Whitehorse had some great places to visit. Parks Canada had taken the riverboat S.S. Klondike and dragged it up onto the bank of the Yukon River, where it has been restored into a museum.

It was interesting to see how people used to travel on the Yukon. First Class was like an old steamship, with all the amenities you could ask for in those times. The S.S. Klondike was one of 250 riverboats that worked the river and the lakes from 1929 to 1952.
The MacBride Museum was also very interesting. The Yukon gold rush exhibits were very well done, giving you a real feel for the way people lived. They have the original cabin that Sam McGee lived in during his early years in the Yukon. One of the curators did a reading of Robert Service's "The Cremation of Sam McGee" and told the story of the real Sam McGee's life. He left Whitehorse in his 30s and didn't return until he was 73. When he finally came back, someone tried to sell him "Sam McGee's ashes." He found that very amusing and was reminded of Mark Twain's comment that the rumors of his demise had been greatly exaggerated.

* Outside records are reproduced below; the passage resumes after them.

Relaxed surfaces of BeOB31N31 (R3m)

Miller indices refer to the conventional cell with roughly a = 10.2 Å, c = 12.5 Å. A slab's termination, or an adsorbate's site, needn't be the most stable one. Unless it was free, the lattice is the bulk crystal's, which may come from another functional.

A (11-20) slab (62 B, 2 Be, 62 N and 2 O atoms), relaxed in r2SCAN with the first 64 atoms held:
128
Lattice="7.2342 0 0 -0.0092 10.2275 0 0 0 22.388" pbc="T T F"
B 5.378 8.94 9.234
N 0.937 10.221 9.216
B 1.805 1.264 9.271
B 5.428 1.293 9.295
N 0.898 2.555 9.279
N 4.509 2.562 9.276
B 1.803 3.83 9.284
B 5.417 3.836 9.286
N 0.9 5.112 9.294
N 4.518 5.116 9.282
B 1.807 6.387 9.283
B 5.424 6.389 9.274
N 0.889 7.674 9.288
N 4.515 7.672 9.281
B 1.802 8.965 9.27
N 4.518 10.22 9.286
Be 0.026 0.037 10.561
N 2.712 1.273 10.561
N 6.278 1.338 10.561
B 3.609 2.554 10.561
B 7.214 2.553 10.561
N 2.708 3.834 10.561
N 6.325 3.848 10.561
B 0.001 5.107 10.561
B 3.612 5.113 10.561
N 2.709 6.394 10.561
N 6.326 6.392 10.561
B 0.02 7.614 10.561
B 3.602 7.676 10.561
O 6.273 8.88 10.561
N 2.704 8.95 10.561
B 3.602 10.225 10.561
B 5.428 1.293 11.827
N 0.898 2.555 11.843
N 4.509 2.562 11.846
B 1.803 3.83 11.838
B 5.417 3.836 11.836
N 0.9 5.112 11.828
N 4.518 5.116 11.84
B 1.807 6.387 11.839
B 5.424 6.389 11.848
N 0.889 7.674 11.835
N 4.515 7.672 11.841
N 4.518 10.22 11.836
B 1.805 1.264 11.851
B 5.378 8.94 11.888
B 1.802 8.965 11.852
N 0.937 10.221 11.906
B 0.02 0.003 13.118
B 3.615 -0.001 13.125
N 2.721 1.283 13.127
N 6.33 1.279 13.119
B 3.61 2.557 13.112
B 7.23 2.551 13.117
N 2.717 3.828 13.113
N 6.325 3.834 13.13
B 0.015 5.117 13.121
B 3.61 5.113 13.114
N 2.716 6.397 13.112
N 6.325 6.392 13.12
B 3.605 7.671 13.127
B 7.225 7.665 13.122
N 2.712 8.942 13.126
N 6.32 8.948 13.109
N 4.596 0 6.722
N 0.964 2.557 6.727
N 4.591 2.558 6.727
N 0.956 5.113 6.734
N 4.58 5.112 6.73
N 0.949 7.67 6.736
N 4.584 7.667 6.721
N 0.962 10.226 6.694
B 1.632 1.276 6.922
B 5.257 1.281 6.941
B 1.622 3.834 6.939
B 5.247 3.834 6.941
B 1.613 6.391 6.94
B 5.242 6.387 6.935
B 5.241 8.949 6.927
B 1.62 8.952 6.924
B 3.614 0 7.926
N 2.745 1.281 7.949
B 3.613 2.559 7.941
B 3.607 5.112 7.943
B 3.602 7.669 7.926
B 7.22 7.667 7.947
N 2.736 8.942 7.946
B 0.02 0.005 7.952
N 6.358 1.279 7.969
B 7.231 2.555 7.95
N 2.73 3.837 7.965
N 6.349 3.836 7.973
B 7.225 5.11 7.952
N 2.727 6.392 7.965
N 6.345 6.39 7.971
N 6.341 8.948 7.984
N 4.537 0.004 14.43
B 5.413 1.274 14.438
N 0.919 2.557 14.438
N 4.541 2.559 14.431
B 5.405 3.826 14.398
B 1.797 3.857 14.434
N 0.944 5.106 14.377
B 1.782 6.379 14.444
N 0.903 7.671 14.434
N 4.525 7.675 14.424
N 0.932 0.001 14.454
B 1.81 1.274 14.457
N 4.558 5.104 14.454
B 5.438 6.406 14.497
B 1.791 8.94 14.463
B 5.402 8.953 14.462
B 7.051 2.495 15.432
B 3.426 2.56 15.459
B 3.429 5.115 15.46
B 3.428 7.667 15.46
B 7.005 7.688 15.483
B 3.424 10.224 15.467
B 7.047 10.225 15.459
O 6.356 3.716 15.64
Be 7.114 5.139 15.612
N 2.776 1.281 15.679
N 6.384 1.27 15.676
N 2.765 3.836 15.672
N 2.765 6.387 15.665
N 6.311 6.478 15.728
N 2.767 8.947 15.681
N 6.366 8.983 15.665

A (01-12) slab (62 B, 2 Be, 62 N and 2 O atoms), relaxed in r2SCAN with the first 64 atoms held:
128
Lattice="7.2342 0 0 0 10.234 0 0 0 22.4433" pbc="T T F"
N 4.522 0 9.331
B 5.429 1.29 9.322
N 0.905 2.558 9.336
N 4.514 2.566 9.341
B 1.806 3.83 9.333
B 5.423 3.839 9.331
N 0.904 5.117 9.336
N 4.52 5.117 9.338
B 1.806 6.404 9.333
B 5.423 6.395 9.331
N 0.905 7.676 9.336
N 4.514 7.668 9.341
B 5.429 8.944 9.322
N 0.956 0 9.395
B 1.807 1.266 9.351
B 1.807 8.968 9.351
B 0.02 0 10.611
B 3.625 0 10.612
N 2.725 1.285 10.62
N 6.336 1.282 10.612
B 0.004 2.556 10.609
B 3.624 2.551 10.615
N 2.715 3.837 10.616
N 6.341 3.843 10.618
B 3.627 5.117 10.62
B 7.209 5.117 10.558
N 2.715 6.397 10.616
N 6.341 6.39 10.618
B 0.004 7.678 10.609
B 3.624 7.683 10.615
N 2.725 8.949 10.62
N 6.336 8.952 10.612
O 0.957 5.117 11.824
N 0.91 0 11.906
N 4.526 0 11.891
B 1.817 1.275 11.894
B 5.431 1.277 11.888
N 0.91 2.569 11.891
N 4.517 2.552 11.886
B 1.852 3.79 11.884
B 5.428 3.826 11.909
N 4.525 5.117 11.894
B 1.852 6.444 11.884
B 5.428 6.408 11.909
N 0.91 7.665 11.891
N 4.517 7.682 11.886
B 1.817 8.959 11.894
B 5.431 8.957 11.888
B 3.622 0 13.17
B 7.233 0 13.165
N 2.716 1.279 13.174
N 6.335 1.267 13.17
B 3.624 2.553 13.171
B 7.219 2.56 13.174
N 2.711 3.842 13.164
N 6.293 3.772 13.165
B 3.628 5.117 13.168
Be 7.213 5.117 13.208
N 2.711 6.392 13.164
N 6.293 6.462 13.165
B 3.624 7.681 13.171
B 7.219 7.674 13.174
N 2.716 8.955 13.174
N 6.335 8.967 13.17
O 1.135 0 6.67
N 4.576 0 6.784
N 0.982 2.534 6.763
N 4.548 2.571 6.768
N 0.972 5.117 6.772
N 4.565 5.117 6.784
N 0.982 7.7 6.763
N 4.548 7.663 6.768
B 1.687 1.301 6.992
B 5.227 1.297 6.998
B 1.633 3.834 6.987
B 5.227 3.84 6.987
B 1.633 6.4 6.987
B 5.227 6.394 6.987
B 1.687 8.933 6.992
B 5.227 8.937 6.998
B 3.631 0 8.013
N 2.737 1.273 8.028
N 6.316 1.342 8.003
B 3.613 2.567 8.01
B 7.212 2.56 8.004
N 2.725 3.838 8.026
N 6.351 3.847 8.004
B 3.606 5.117 8.007
B 7.223 5.117 7.983
N 2.725 6.396 8.026
N 6.351 6.387 8.004
B 3.613 7.667 8.01
B 7.212 7.674 8.004
N 6.316 8.892 8.003
N 2.737 8.961 8.028
Be 7.206 0 8.055
N 0.925 0 14.489
N 4.54 0 14.479
B 1.801 1.28 14.52
B 5.418 1.275 14.505
N 4.534 2.548 14.477
N 0.927 2.56 14.496
B 5.423 3.825 14.487
N 4.544 5.117 14.465
B 5.423 6.409 14.487
N 0.927 7.674 14.496
N 4.534 7.686 14.477
B 1.801 8.954 14.52
B 5.418 8.958 14.505
B 1.805 3.844 14.556
N 0.979 5.117 14.585
B 1.805 6.39 14.556
B 3.434 0 15.515
B 7.046 0 15.513
B 3.447 2.551 15.519
B 7.042 2.562 15.514
B 3.46 5.117 15.519
B 7.062 5.117 15.51
B 3.447 7.683 15.519
B 7.042 7.672 15.514
N 2.774 1.276 15.728
N 6.382 1.278 15.718
N 2.809 3.83 15.741
N 6.379 3.836 15.711
N 2.809 6.404 15.741
N 6.379 6.398 15.711
N 2.774 8.958 15.728
N 6.382 8.956 15.718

The fish ladders built around the dam were really interesting. Only about 1,000 Chinook salmon (also known as King) a year make it through the ladder. The fish hatchery releases over 150,000 fish per year. Each hatchery fish has a small piece on its back removed for quick identification, and it is marked for tracking. The young lady giving us the tour was excited that one of their fish had been caught and identified as theirs all the way over in Japan.
The travel of these fish is fascinating. Of naturally spawning salmon, only about 10 percent of the 5,000 eggs each fish lays actually become fry, the juvenile stage. The fish start the trip down the Yukon River, 3,000 kilometers to the Bering Sea, then out into the ocean. They spend four to six years out there before returning to the Yukon. The trip down is easy, all downhill. The trip back is uphill all the way, and they do not eat once they start the three-month return run to Whitehorse. The 366-meter wooden fish ladder at the Whitehorse dam is believed to be the longest in the world. Who needs GPS? The spawning fish lay their eggs within one meter of where they were born themselves. What a story.
Back at the campsite we bid farewell to Hal, Kim, and Benny. It was also goodbye to Joan and Chuck, though since they live in Florida we knew we would see them soon enough. Back on the road again.